Give again, word for word, every line in the entries below from the line with "With hybrid DFT (HSE06), we" up to and including the line with "Calculations on BaEuMg2Ag2", and no other line.

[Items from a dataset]
++++++++
Calculated properties

tetragonal BiInPt2Zr2 in I-42d / DFT-PBE / ΔE_f -0.83 eV atom⁻¹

DFT results

MACE-MPA-0 (machine-learned potential) run on L12 FePd3 (space group Pm-3m), +1.6% biaxial strain in the (110) plane finished: strain energy E_s = 7.552 meV atom⁻¹, average in-plane stress (tensile positive) = 5.001 GPa
PET-OMAD-S (machine-learned potential) run on monoclinic Ga2InYO6 (space group No. 8), uniaxially strained by +2.4% along [100] finished: strain energy E_s = 2.448 meV atom⁻¹, axial stress under uniaxial loading (tensile positive) = 2.744 GPa
EAM (force field) run on FeCo2Ni (space group C2/m), -1.5% uniaxial strain along [010] finished: strain energy E_s = 1.333 meV atom⁻¹, axial stress under uniaxial loading (tensile positive) = -2.809 GPa
PET-OMat-S (machine-learned potential) run on cubic SnAgNi2 (space group No. 225), +2.4% (111) biaxial strain, out-of-plane dimension fixed finished: strain energy E_s = 15.00 meV atom⁻¹, average in-plane stress (tensile positive) = 6.358 GPa
PBEsol run on ordered Hf0.5Zr0.5Se3, two-dimensional (2D) nanosheet, biaxially strained in plane by +1% finished: strain energy E_s = 1.696 meV atom⁻¹, average in-plane stress σ_2D (+ tensile, − compressive) = 1.159 N/m
PET-MAD-S 1.6+D3(BJ) (machine-learned potential) run on GeC7 (space group P-43m), +0.5% biaxial strain in the (001) plane finished: strain energy E_s = 0.878 meV atom⁻¹, average in-plane stress (tensile positive) = 3.973 GPa
r²SCAN+D3(BJ) run on beta-Ge3N4 (space group P63/m), +3% biaxial strain in the (0001) plane finished: strain energy E_s = 29.52 meV atom⁻¹, average in-plane stress (tensile positive) = 12.39 GPa
r2SCAN run on monoclinic In6Se7 (space group No. 11), uniaxially strained by +1.6% along [010] finished: strain energy E_s = 1.242 meV atom⁻¹, axial stress under uniaxial loading (tensile positive) = 0.960 GPa
PBE run on cubic barium titanate (space group No. 221), ε_biax = +3% in the (110) plane finished: strain energy E_s = 23.73 meV atom⁻¹, average in-plane stress (tensile positive) = 9.280 GPa
GFN1-xTB (tight binding) run on rhombohedral AlGa6As7 (space group No. 160), uniaxially strained by +3% along [1-100] finished: strain energy E_s = 5.050 meV atom⁻¹, axial stress under uniaxial loading (tensile positive) = 2.281 GPa
rev-vdW-DF2 run on orthorhombic Sn6SSe5 (space group No. 38), -3% (001) biaxial strain, out-of-plane dimension fixed finished: strain energy E_s = 19.51 meV atom⁻¹, average in-plane stress (tensile positive) = -4.202 GPa
PET-MAD-S 1.6 (machine-learned potential) run on monoclinic GaYInScN4 (space group No. 10), ε = +1.6% along [100], all other strain components zero finished: strain energy E_s = 3.024 meV atom⁻¹, axial stress under uniaxial loading (tensile positive) = 4.904 GPa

Computed values

crystal  space group  theory  volume per atom [Å3/atom]
tetragonal Mo2Si  I4/mcm  mBEEF  14.2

DFT results

At the HSE06 level, an atomically thin sheet of MoSeTe (remark: doubtful) shows an electron affinity (EA) of 4.02 eV.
First-principles data

With r²SCAN+rVV10, we obtain for Rb2Hg3Te4 (space group P42/mcm) a net magnetic moment of 0.00 μB/atom.
Calculations on Tl2LuYO4 (space group P2/m) with HSE06+D3 yield a formation energy of -2.51 eV/atom.
With r²SCAN+rVV10, we obtain for FeTa2Se6 (space group P-31m) a density of 7.33 g/cm³, an energy above competing phases of 33 meV/atom and a cohesive energy of 4.91 eV/atom.
Calculations on SbSeI (antimony selenoiodide) (space group Pnma) with optB86b-vdW yield a volume of 33.8 Å³/atom. Experimentally, it has a volume of 31.15 Å³/atom (diffraction).
With DFT (r2SCAN), we obtain for MgCuAs (space group Cmmm) a formation energy of -0.35 eV/atom.
With DFT (r2SCAN), we obtain for Na3Cu2OsO6 (space group C2/m) a volume of 10.8 Å³/atom.
Calculations on CuB9N9I (space group P3) with hybrid DFT (HSE06) yield a calculated least direct gap of 3.13 eV.
Calculations on Hf4CuSi2 (space group Cmmm) with DFT (r2SCAN) yield a volume of 17.2 Å³/atom.
With hybrid DFT (HSE06), we obtain for K2AgSb (space group Cmcm) a calculated band gap of 1.69 eV.
Calculations on BaEuMg2Ag2 (space group Pmn21) with DFT (PBE) yield a largest atomic moment of 6.86 μB, a magnetisation of 0.00 T, a size of the spin polarisation at Fermi level of 0.0 % and a lead of parallel spins over the best other order of -2 meV per magnetic atom.
With r²SCAN+rVV10, we obtain for Ta3NbB4S2 (space group P3m1) a density of 9.31 g/cm³, a cohesive energy of 7.07 eV/atom and a states at Fermi level of 0.34 per eV per atom.
Calculations on Li4YNiSi3 (space group P4/nmm) with DFT (PBE) yield a formation energy of -0.47 eV/atom.
With DFT (r2SCAN), we obtain for AcCmO3 (space group Pnma) a largest atomic moment of 6.35 μB, a magnetisation of 0.00 T and a lead of parallel spins over the best other order of -10 meV per magnetic atom.
Calculations on CaMo2N2 (space group R-3m) with DFT (r2SCAN) yield a volume of 12.4 Å³/atom.
With r²SCAN+rVV10, we obtain for ReH3CO3 (space group Pmn21) a density of 4.31 g/cm³, an energy above competing phases of 266 meV/atom and a cohesive energy of 4.72 eV/atom.
Calculations on CsMnCl4 (space group R-3) with PBE+U yield a density of 2.75 g/cm³.
Calculations on RbNa2SbS4 (space group I-42m) with DFT (PBE) yield a shear modulus of 8.8 GPa and a Young's modulus of 23 GPa.
With DFT (r2SCAN), we obtain for Sr2As2O3Se2 (space group C2) a density of 4.41 g/cm³ and a cohesive energy of 4.34 eV/atom.
Calculations on Cs2NbSeBr5 (space group I4mm) with hybrid DFT (HSE06) yield a calculated least direct gap of 2.25 eV.
Calculations on pyrite-type platinum diphosphide (space group Pa-3) with HSEsol yield a calculated band gap of 1.85 eV.
With r²SCAN+U, we obtain for Ni6Sb2O11 (space group P-1) a volume of 11.0 Å³/atom.
Calculations on SrCa2BN3 (space group P4/mmm) with DFT (r2SCAN) yield a formation energy of -1.17 eV/atom.
Calculations on Ba5Nb2O9(O2) (space group C2) with DFT (r2SCAN) yield a volume of 15.7 Å³/atom.
Calculations on Pb2PdF6 (space group Cmce) with DFT (r2SCAN) yield a net magnetic moment of 0.00 μB/atom.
formula, case, method, Wiberg bond index of the B–N bond to the leaving group, IAO atomic charge at the B centre [e], q_IAO(leaving N) [e]
second intermediate in the aqueous cleavage of the B-N bond of B(OH)2-NHB(NH2)2 (a cluster model of boron nitride) by water, "3 further explicit waters, in pure water, associative path; at this point: adduct", ωB97M-V/SMD//B3LYP-D4, 0.58, 0.88, -0.73
the fourth transition state in the aqueous cleavage of the B-N bond of B(NH2)(OH)-NHB(NH2)2 (a cluster model of boron nitride) by acid hydrolysis with H3O⁺, "3 further explicit waters, etchant at 1 mol/L, associative path; at this point: B-N breaks", ωB97M-V/SMD//B3LYP-D4, 0.18, 0.92, -0.80
first intermediate in the aqueous cleavage of the B-N bond of B(OH)2-NHB(NH2)2 (a cluster model of boron nitride) by OH⁻, "3 further explicit waters, etchant at 1 mol/L, associative path; at this point: adduct", ωB97M-V/SMD//B3LYP-D4, 0.80, 0.83, -0.86
third intermediate in the aqueous cleavage of the B-N bond of B(NH2)(OH)-NHB(NH2)2 (a cluster model of boron nitride) by acid hydrolysis with H3O⁺, "3 further explicit waters, etchant at 1 mol/L, associative path; at this point: adduct", ωB97M-V/SMD//B3LYP-D4, 0.64, 0.87, -0.72
first intermediate in the aqueous cleavage of the B-N bond of B(OH)2-NHB(NH2)2 (a cluster model of boron nitride) by water, "3 further explicit waters, in pure water, associative path; at this point: adduct", ωB97M-V/SMD//B3LYP-D4, 0.86, 0.85, -0.86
++++++++
#### [Response]
With hybrid DFT (HSE06), we obtain for K2AgSb (space group Cmcm) a calculated band gap of 1.69 eV.
Calculations on BaEuMg2Ag2 (space group Pmn21) with DFT (PBE) yield a largest atomic moment of 6.86 μB, a magnetisation of 0.00 T, a size of the spin polarisation at Fermi level of 0.0 % and a lead of parallel spins over the best other order of -2 meV per magnetic atom.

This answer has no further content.